» PROBLEM STATEMENT: Once the line holding "calculated band gap: 2.7 eV" is found in the listing below, write it out and each later line exactly, up to and including the one holding "remark: not checked against measurements".

» SUPPLIED DATA:
__________________________________________________
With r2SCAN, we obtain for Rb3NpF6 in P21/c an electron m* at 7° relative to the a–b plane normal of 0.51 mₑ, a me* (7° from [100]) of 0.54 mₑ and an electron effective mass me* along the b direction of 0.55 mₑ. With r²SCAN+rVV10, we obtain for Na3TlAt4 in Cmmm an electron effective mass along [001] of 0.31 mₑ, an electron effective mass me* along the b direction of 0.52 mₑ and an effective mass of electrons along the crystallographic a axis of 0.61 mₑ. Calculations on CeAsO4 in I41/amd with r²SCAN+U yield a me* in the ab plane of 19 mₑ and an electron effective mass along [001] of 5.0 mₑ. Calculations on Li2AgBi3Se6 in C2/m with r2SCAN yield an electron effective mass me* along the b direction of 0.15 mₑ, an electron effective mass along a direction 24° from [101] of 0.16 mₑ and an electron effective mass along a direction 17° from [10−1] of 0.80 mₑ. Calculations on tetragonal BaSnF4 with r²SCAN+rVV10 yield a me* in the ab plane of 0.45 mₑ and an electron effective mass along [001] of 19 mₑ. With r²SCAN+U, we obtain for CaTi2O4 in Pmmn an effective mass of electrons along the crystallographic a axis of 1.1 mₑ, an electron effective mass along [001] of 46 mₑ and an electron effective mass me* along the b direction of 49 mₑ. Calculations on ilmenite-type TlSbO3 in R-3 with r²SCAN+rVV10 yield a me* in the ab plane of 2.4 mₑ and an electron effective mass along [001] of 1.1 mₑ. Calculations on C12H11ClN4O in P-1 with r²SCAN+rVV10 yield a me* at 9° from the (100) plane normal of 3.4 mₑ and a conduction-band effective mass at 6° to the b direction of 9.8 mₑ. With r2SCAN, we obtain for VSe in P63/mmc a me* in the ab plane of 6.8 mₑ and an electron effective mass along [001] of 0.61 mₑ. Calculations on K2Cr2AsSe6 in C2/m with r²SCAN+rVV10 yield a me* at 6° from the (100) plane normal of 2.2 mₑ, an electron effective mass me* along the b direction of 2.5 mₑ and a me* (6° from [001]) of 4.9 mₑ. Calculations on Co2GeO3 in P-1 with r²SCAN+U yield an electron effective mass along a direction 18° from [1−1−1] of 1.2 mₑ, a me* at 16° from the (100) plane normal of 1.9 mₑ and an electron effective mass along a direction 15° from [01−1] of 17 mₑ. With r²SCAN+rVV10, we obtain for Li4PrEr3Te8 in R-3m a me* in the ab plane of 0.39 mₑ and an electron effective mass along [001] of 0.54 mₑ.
__________________________________________________
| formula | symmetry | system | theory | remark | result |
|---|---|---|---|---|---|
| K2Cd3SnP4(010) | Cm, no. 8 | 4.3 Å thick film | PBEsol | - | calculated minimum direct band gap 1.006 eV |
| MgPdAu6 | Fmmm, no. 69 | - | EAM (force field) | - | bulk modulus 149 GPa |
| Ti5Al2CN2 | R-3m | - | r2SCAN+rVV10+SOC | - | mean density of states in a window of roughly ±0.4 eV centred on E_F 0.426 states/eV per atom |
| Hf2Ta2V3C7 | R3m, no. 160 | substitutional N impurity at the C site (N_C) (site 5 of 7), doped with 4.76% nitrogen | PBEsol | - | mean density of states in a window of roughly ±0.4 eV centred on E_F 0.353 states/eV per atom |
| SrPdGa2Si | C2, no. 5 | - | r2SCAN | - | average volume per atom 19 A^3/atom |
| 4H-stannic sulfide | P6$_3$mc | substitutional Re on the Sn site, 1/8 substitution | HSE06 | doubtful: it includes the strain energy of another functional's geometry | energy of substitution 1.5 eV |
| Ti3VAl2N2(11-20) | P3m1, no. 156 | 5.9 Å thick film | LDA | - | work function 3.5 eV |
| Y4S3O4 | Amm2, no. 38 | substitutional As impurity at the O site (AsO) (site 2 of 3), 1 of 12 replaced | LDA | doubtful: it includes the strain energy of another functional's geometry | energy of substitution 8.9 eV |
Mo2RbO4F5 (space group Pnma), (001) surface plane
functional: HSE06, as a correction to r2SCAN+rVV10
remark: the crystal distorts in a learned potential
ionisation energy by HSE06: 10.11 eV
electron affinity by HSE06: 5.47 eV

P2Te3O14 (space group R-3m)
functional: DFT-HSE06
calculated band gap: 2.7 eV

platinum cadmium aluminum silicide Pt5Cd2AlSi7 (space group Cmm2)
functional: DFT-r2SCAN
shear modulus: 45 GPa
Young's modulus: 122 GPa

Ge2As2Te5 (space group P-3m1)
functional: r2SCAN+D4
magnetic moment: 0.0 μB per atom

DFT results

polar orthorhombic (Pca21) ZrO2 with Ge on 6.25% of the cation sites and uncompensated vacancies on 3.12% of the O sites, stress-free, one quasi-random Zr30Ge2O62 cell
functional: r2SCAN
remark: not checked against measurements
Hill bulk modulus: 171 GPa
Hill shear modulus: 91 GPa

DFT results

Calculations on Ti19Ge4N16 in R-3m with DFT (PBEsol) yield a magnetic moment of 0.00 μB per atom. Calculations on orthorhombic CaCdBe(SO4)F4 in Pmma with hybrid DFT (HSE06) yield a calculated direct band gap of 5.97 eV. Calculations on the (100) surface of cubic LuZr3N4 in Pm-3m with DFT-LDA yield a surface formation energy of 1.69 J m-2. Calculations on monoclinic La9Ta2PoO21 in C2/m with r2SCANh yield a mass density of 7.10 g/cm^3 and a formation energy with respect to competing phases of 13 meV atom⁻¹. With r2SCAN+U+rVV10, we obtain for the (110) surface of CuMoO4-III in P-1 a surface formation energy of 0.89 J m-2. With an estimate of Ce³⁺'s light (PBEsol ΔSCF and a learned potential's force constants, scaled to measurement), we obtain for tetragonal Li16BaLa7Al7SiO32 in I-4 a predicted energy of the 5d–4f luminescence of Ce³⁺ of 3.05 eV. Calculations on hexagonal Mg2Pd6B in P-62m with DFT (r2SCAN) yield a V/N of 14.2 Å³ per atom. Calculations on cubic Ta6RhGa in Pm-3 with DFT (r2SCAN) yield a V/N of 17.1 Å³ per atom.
__________________________________________________
» SOLVED EXERCISE:
calculated band gap: 2.7 eV

platinum cadmium aluminum silicide Pt5Cd2AlSi7 (space group Cmm2)
functional: DFT-r2SCAN
shear modulus: 45 GPa
Young's modulus: 122 GPa

Ge2As2Te5 (space group P-3m1)
functional: r2SCAN+D4
magnetic moment: 0.0 μB per atom

DFT results

polar orthorhombic (Pca21) ZrO2 with Ge on 6.25% of the cation sites and uncompensated vacancies on 3.12% of the O sites, stress-free, one quasi-random Zr30Ge2O62 cell
functional: r2SCAN
remark: not checked against measurements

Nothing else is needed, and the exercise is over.